Your objective >>
In the records below, begin at the line containing "With r2SCAN+rVV10, we obtain for the" and end at the line containing "With r2SCAN+rVV10, we obtain for RaOs2F12"; quote every line in that span exactly, including both boundary lines, and no others.

Collected data
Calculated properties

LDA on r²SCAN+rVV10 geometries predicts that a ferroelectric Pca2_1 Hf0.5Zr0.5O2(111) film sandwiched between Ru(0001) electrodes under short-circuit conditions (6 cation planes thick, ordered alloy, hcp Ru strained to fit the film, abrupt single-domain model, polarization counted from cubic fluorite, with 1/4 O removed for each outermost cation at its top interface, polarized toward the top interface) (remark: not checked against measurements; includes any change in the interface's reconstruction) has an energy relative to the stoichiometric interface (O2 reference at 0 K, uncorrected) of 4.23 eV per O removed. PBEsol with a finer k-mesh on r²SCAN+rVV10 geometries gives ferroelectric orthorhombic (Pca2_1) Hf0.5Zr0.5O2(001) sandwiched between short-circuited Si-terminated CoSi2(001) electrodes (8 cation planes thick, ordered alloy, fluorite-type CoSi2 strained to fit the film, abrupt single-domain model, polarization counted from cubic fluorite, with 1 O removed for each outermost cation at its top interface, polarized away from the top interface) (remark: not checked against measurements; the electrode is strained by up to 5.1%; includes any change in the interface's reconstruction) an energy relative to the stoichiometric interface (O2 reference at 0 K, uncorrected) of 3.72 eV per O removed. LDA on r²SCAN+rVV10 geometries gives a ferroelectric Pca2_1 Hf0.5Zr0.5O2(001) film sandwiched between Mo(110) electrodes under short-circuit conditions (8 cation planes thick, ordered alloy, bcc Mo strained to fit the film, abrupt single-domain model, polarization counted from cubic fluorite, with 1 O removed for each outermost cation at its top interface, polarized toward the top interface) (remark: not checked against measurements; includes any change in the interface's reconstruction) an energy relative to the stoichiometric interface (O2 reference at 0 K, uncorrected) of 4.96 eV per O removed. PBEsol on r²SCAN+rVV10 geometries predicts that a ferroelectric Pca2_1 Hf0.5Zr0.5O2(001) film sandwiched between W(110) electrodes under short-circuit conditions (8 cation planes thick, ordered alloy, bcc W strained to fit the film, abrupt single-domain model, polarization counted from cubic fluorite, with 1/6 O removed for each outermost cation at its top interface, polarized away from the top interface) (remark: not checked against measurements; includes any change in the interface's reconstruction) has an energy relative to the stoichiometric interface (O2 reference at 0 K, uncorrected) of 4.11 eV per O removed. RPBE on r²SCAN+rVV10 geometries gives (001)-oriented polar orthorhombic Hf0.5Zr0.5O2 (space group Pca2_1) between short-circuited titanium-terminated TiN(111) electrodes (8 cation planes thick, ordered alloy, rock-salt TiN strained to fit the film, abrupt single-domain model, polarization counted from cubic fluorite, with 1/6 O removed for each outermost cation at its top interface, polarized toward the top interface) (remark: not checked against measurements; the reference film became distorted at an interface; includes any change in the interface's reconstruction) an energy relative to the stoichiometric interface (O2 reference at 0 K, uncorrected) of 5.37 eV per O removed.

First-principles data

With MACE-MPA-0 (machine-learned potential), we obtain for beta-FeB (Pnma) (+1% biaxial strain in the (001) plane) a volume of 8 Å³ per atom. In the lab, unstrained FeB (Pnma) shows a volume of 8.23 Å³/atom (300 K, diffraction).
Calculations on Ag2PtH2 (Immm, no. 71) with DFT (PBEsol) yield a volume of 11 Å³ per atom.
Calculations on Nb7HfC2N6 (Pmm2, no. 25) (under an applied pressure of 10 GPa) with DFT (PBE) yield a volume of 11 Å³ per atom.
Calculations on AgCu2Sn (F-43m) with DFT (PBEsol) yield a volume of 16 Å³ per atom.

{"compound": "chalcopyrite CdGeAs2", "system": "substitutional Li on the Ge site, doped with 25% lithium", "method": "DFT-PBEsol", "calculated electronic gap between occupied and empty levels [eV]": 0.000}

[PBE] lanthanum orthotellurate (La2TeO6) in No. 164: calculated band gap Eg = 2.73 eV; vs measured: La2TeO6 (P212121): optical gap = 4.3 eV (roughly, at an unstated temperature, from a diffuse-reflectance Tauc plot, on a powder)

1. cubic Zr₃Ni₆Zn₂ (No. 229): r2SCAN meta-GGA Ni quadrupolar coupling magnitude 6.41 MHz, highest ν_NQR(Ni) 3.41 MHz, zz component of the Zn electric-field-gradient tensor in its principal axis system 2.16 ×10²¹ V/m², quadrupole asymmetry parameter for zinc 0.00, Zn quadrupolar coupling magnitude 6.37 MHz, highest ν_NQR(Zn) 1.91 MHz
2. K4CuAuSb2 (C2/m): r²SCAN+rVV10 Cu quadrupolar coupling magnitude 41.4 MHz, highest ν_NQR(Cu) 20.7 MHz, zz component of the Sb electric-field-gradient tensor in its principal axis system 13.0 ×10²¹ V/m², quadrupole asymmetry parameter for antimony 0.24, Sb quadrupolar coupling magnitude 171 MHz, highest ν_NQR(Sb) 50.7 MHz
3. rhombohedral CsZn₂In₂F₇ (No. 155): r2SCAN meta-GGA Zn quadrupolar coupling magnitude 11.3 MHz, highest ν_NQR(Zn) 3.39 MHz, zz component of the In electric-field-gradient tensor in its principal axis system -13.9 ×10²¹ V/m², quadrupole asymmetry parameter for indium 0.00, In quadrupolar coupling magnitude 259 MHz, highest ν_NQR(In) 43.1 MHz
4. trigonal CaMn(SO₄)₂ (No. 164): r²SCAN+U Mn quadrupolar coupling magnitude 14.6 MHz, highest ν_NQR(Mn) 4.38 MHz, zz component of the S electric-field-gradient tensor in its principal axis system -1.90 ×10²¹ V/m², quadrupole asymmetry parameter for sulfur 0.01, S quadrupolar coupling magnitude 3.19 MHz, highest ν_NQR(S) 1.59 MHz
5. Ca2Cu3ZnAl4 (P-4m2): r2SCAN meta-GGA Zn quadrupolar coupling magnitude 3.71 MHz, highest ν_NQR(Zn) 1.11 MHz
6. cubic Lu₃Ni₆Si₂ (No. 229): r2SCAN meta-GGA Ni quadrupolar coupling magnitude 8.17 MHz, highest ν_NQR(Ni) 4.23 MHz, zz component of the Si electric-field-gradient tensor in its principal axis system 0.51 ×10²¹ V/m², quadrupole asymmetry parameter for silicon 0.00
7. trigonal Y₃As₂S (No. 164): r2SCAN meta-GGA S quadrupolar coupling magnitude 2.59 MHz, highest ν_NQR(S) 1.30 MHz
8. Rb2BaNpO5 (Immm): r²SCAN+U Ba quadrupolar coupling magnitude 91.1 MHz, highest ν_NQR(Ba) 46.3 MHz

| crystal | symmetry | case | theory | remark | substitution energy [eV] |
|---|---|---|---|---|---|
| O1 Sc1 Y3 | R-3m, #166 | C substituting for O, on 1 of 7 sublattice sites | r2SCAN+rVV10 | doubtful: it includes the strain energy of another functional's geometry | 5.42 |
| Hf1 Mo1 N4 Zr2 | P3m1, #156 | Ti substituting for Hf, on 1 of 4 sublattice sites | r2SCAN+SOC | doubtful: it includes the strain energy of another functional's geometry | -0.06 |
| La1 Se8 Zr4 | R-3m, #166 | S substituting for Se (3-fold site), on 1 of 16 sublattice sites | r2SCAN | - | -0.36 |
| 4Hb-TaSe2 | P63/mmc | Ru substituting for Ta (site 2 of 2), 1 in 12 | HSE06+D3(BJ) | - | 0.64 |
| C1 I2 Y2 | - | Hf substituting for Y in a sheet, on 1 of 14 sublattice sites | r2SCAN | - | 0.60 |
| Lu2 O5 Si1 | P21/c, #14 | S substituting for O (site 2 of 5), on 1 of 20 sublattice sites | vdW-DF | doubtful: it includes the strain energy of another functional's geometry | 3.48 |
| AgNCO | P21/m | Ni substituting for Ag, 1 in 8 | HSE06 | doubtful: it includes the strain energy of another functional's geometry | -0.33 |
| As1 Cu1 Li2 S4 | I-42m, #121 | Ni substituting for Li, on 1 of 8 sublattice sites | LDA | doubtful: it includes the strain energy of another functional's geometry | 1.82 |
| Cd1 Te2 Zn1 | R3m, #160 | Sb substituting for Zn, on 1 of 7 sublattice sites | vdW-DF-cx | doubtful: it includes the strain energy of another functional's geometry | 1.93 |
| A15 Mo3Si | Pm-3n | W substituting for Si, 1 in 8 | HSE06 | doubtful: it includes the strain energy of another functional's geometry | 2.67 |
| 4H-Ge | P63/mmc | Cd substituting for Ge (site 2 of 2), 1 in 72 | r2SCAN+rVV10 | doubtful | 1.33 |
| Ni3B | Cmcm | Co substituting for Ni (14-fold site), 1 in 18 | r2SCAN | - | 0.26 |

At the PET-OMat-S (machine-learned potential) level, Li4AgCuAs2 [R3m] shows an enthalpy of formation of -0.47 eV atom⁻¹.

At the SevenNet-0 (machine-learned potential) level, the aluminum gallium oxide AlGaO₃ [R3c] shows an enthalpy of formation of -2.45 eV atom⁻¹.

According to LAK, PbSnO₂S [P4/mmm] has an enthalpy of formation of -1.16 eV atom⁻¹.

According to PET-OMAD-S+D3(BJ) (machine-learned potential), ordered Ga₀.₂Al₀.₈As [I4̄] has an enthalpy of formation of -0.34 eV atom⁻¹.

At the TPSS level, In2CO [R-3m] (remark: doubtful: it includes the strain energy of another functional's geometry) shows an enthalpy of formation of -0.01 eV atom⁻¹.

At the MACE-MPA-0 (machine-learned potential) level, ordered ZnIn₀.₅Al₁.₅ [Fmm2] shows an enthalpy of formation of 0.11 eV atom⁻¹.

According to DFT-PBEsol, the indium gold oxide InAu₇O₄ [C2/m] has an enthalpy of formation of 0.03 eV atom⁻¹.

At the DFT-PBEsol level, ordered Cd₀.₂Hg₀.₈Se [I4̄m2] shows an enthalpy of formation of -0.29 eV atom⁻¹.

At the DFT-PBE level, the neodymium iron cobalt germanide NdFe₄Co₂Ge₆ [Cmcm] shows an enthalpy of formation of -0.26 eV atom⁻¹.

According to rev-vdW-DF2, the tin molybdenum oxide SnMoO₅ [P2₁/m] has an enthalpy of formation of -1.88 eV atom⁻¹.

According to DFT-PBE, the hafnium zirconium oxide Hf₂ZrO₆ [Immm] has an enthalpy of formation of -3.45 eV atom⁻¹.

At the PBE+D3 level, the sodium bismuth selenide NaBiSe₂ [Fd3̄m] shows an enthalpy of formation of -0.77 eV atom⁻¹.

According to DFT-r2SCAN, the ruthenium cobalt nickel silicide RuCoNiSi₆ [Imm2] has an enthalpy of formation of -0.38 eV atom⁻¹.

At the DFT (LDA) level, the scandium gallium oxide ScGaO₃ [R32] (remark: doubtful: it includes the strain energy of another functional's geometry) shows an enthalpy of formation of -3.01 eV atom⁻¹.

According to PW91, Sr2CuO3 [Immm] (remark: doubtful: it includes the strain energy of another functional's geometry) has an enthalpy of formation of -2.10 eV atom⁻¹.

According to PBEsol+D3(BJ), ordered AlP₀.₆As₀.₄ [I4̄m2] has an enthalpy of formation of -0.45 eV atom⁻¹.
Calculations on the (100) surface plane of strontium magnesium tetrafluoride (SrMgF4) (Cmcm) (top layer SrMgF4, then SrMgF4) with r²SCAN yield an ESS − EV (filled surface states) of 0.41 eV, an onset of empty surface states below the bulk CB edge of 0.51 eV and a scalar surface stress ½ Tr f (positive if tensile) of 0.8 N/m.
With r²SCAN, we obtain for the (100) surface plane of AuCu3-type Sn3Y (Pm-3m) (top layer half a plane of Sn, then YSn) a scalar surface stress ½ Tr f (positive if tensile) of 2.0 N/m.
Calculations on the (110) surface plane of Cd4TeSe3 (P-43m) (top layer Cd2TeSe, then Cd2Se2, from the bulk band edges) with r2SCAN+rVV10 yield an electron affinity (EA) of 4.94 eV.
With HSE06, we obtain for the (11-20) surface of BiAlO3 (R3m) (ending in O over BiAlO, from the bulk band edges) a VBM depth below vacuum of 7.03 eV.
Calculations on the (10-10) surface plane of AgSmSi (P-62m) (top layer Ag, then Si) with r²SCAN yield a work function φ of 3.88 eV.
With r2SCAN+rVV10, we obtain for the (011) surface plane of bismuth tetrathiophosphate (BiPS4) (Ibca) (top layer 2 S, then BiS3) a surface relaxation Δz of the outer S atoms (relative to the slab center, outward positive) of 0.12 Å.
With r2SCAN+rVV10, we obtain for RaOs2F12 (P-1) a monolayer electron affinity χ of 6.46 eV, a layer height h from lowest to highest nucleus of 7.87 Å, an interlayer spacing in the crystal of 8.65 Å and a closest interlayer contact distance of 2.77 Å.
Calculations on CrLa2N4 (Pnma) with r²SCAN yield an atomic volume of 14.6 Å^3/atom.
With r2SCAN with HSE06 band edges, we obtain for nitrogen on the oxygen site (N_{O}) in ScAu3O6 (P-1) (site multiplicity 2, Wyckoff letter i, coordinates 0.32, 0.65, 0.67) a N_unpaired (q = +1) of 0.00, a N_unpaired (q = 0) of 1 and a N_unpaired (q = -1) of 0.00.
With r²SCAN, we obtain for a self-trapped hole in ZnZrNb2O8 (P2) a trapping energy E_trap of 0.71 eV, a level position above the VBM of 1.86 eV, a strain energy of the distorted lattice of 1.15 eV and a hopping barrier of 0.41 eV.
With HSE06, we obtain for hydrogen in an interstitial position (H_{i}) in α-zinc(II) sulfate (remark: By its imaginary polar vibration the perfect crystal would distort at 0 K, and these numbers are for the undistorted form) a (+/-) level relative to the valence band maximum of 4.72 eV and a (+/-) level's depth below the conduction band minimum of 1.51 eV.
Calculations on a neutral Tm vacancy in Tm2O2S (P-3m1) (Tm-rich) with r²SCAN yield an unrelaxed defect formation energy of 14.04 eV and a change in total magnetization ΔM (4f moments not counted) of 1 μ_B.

Solution to this exercise >>
With r2SCAN+rVV10, we obtain for the (011) surface plane of bismuth tetrathiophosphate (BiPS4) (Ibca) (top layer 2 S, then BiS3) a surface relaxation Δz of the outer S atoms (relative to the slab center, outward positive) of 0.12 Å.
With r2SCAN+rVV10, we obtain for RaOs2F12 (P-1) a monolayer electron affinity χ of 6.46 eV, a layer height h from lowest to highest nucleus of 7.87 Å, an interlayer spacing in the crystal of 8.65 Å and a closest interlayer contact distance of 2.77 Å.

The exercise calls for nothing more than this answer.